My wife loves IRON AND WINE. If she could write a soundtrack to a movie it would definitely include at least two songs by him. There are fewer things more certain in life than her love for Samuel Bean. But this post is less about the band than the song itself that I landed on for this episode of "Hitting Shuffle" because I had never actually listened to it prior to writing about it. This is somewhat difficult trying to capture an instant response to something that you are experiencing for the first time.
"Pagan Angel and a Borrowed Car" off of "The Sheperd's Dog" album is a quasi blues shuffle with Bean's usual hushed vocals. The acoustic guitar is the anchor of the song with a soft piano (I think) accompaniment that seems as if it was recorded live. The addition of a cello at the halfway point creates a melancholy tonal shift that at first is not really noticeable until you really pay attention during the bridge.

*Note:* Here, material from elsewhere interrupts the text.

1.054], [8.275004, 1.046316, 2.11964], [8.311138, 4.168909, 3.056348], [9.676225, 2.072451, 4.283569], [7.689777, 0.556333, 13.975636], [0.791864, 3.685856, 12.748415], [9.090998, 1.582468, 11.811707], [9.112444, 4.741917, 10.746067], [7.443551, 2.620887, 9.698422], [9.079858, 0.499858, 8.650776], [9.101304, 3.659306, 7.585136], [7.484838, 1.555919, 6.648428], [0.586925, 4.685441, 5.421208], [0.253077, 8.395303, 15.113275], [1.618164, 6.298846, 16.340495], [1.654298, 9.421438, 17.277204], [0.023144, 7.354907, 18.342843], [8.269851, 5.233877, 19.390489], [1.643158, 8.338828, 1.054], [9.927604, 6.272296, 2.11964], [0.048138, 9.394889, 3.056348], [1.413225, 7.298431, 4.283569], [9.342377, 5.782313, 13.975636], [2.444464, 8.911836, 12.748415], [0.827998, 6.808448, 11.811707], [0.849444, 9.967897, 10.746067], [9.096151, 7.846867, 9.698422], [0.816858, 5.725838, 8.650776], [0.838304, 8.885286, 7.585136], [9.137438, 6.781899, 6.648428], [2.239525, 9.911421, 5.421208]]}, "relaxed_by_dft_angstrom": {"symbols": ["Ta", "Ta", "Ta", "Ta", "Ta", "Ta", "Ta", "Ta", "Ta", "Ta", "Ta", "Ta", "Ta", "Ta", "Ta", "Ta", "Ta", "Ta", "Ta", "Ta", "Ta", "Ta", "Ta", "Ta", "Ta", "Ta", "Ta", "Ta", "Ta", "Ta", "Ta", "Ta", "Ta", "Ta", "Ta", "Ta", "Ta", "Ta", "Ta", "Ta", "Ta", "Ta", "Ta", "Ta", "Ta", "Ta", "Ta", "Ta", "Ta", "Ta", "Ta", "Ta", "Ta", "Ta", "Ta", "Ta", "Ta", "Ta", "Ta", "Ta", "Ta", "Ta", "Ta", "Ta", "Ta", "Ta", "Ta", "Ta", "Ta", "Ta", "Ta", "Ta", "Ta", "Ta", "Ta", "Ta", "Ta", "Ta", "Ta", "Ta", "Ta", "Ta", "Ta", "Ta", "Ta", "Ta", "Ta", "Ta", "Ta", "Ta", "Ta", "Ta", "Ta", "Ta", "Ta", "Ta", "Ta", "Ta", "Ta", "Ta", "Ta", "Ta", "Ta", "Ta", "Ta", "Ta", "Ta", "Ta"], "cell": [[9.9156, 0.0, 0.0], [0.0, 10.45196, 0.0], [0.0, 0.0, 19.384134]], "positions": [[1.894236, 3.07881, 15.076923], [3.283706, 1.064273, 16.367725], [3.313852, 4.16955, 17.258926], [1.668382, 2.124021, 18.364263], [9.922451, 0.007897, 19.390489], [3.30312, 3.117753, 1.03258], [1.65765,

(note: I had to cheat and look up the lyrics to see what the hell he was talking about). Bean recalls a lot of Paul Simon in his lyrical takes on things. He is awfully abstract but has said on more than one occasion that this record was meant as his take on politics in America. The song seems to be a dig at the leadership of the time with the couplet, "When they caught the king beneath the borrowed car, righteous, drunk and fumbling for the keys."
I can see why so many get so excited about his work. It has depth and passion. It has the same lyrical beauty of Dylan but without the hype. Not bad for a Sunday afternoon discovery.